Scott Hungerford

eSpec Books interviews Scott Hungerford, contributor to The Weird Wild West edited by Misty Massey, Emily Lavin Leverett, and Margaret S. McGraw.

eSB: What is your favorite western movie and why?

SH: As a guilty pleasure, I have to say that it’s the Quick and the Dead, a western directed by Sam Raimi.  The cinematography just makes me happy, as it recreated Sergio Leone’s Spaghetti Westerns in a classic Raimi style.  It doesn’t compare to any of the John Wayne classics, but it is the first western I bought and still own on DVD.

eSB: What does the wild frontier mean to you?

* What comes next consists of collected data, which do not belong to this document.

Estimates, from a fitted model

For each compound: ML-estimated band gap E_g [eV]; ML-estimated volume modulus [gigapascals]; ML-estimated total thermal conductivity [W/(m K)]; ML-estimated dielectric constant
europium thioaluminate (Cccm, No. 66) 3.05 42.6 2.07 8.7
LaN₀.₉₅O₀.₀₅ 1.49 124 4.19 99
KBaIn₅O₉ 3.13 119 3.22 14.6
La₃AgGeSe₇ 1.98 56 0.74 16.0
K₁.₉₄Cs₀.₀₆LiAsO₄ 5.35 38.6 1.40 7.4
Mg₀.₂Be₀.₈ZnS₂ 4.31 84 5.3 8.0
As₂Pd₃S₈ 1.85 18.3 3.81 9.1
AlBr₅O₁₄ 4.62 24.7 2.10 7.2
Rb₂La₂Sb₂Te₉ 0.74 23.4 0.60 22.3
EuV₂InO₈ 2.99 112 3.59 11.4
HoGaO₃ 5.09 188 6.7 14.1
CaTiBaS4 2.32 35.5 1.02 14.7
DyGa3(BO3)4 6.04 179 4.66 11.7
Mg₂BN₂Br₀.₉₂Cl₀.₀₈ 4.54 66 4.54 7.2
Y₀.₈Ho₀.₂Se₂ 0.90 75 8.3 18.3
SrZnSiS4 (Ama2) 4.13 45.2 1.46 9.0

formula & symmetry & method & resistivity ρ at 300 K [μΩ-cm] \\
\hline
GaPdPtSc & R-3m & ML-GGA-PBEsol & 27.4 \\
Cu$_{3}$GaLa$_{12}$Pt$_{13}$Y & Cmm2 & ML-GGA-PBEsol & 58 \\
B$_{16}$Ta$_{9}$Ti$_{3}$ & I-4 & ML-r²SCAN & 15.8 \\
ScHfB4 & Immm & ML-r²SCAN & 7.4 \\
CTi$_{4}$Zn$_{3}$ & Cm & ML-GGA-PBEsol & 84 \\
MoCaNi2As2 & Pmn21 & ML-r²SCAN & 89 \\
Cr$_{5}$Si$_{3}$ & P6$_{3}$/mcm & ML-GGA-PBEsol & 131 \\
Y6Ru5Zn & Immm & ML-r²SCAN & 12.1 \\
CNb$_{2}$SeTe & P321 & ML-GGA-PBEsol & 67 \\
Co$_{2}$Mn$_{2}$Sb$_{3}$Sn & Fmm2 & ML-GGA-PBEsol & 50 \\
OsGaNi & P4/nmm & ML-GGA-PBEsol & 25.0 \\
Ti5VC5 & C2/m & ML-r²SCAN & 36.8 \\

Cr3FeB2 (Fmm2) | ML-r²SCAN | estimated bandgap energy 0.00 eV
WIrGe (Pnma, No. 62) | ML-r²SCAN | estimated bandgap energy 0.00 eV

SH: Not as much as unclaimed as unexplored, to me the frontier implies a sense of space, a sense of isolation and freedom that is unlike anything you’ll find on a quick weekend vacation.  It’s a place where the only rules are your own personal limitations, set within an often beautiful, unforgiving landscape that lets no small mistake go unanswered.

eSB: Who would you say is your Wild West role model and why?

SH: From watching a lot of television growing up, I would like to say that James T. West from the Wild Wild West is my natural choice… but at the end of the day it’s really Artemus Gordon.  His use of disguise and gadgets to help beat the bad guys inspired a lot of the gadgety aspects of my steampunk fiction and helped flesh out a number of the game products I’ve worked on in the past.

eSB: What would you say is required reading for fans of Weird Wild West fiction?

SH: Maplecroft by Cherie Priest is my first thought, as well as Boneshaker, another book by the same author that is one of my favorites in the genre of the weird.

eSB: What interested you in working on this project?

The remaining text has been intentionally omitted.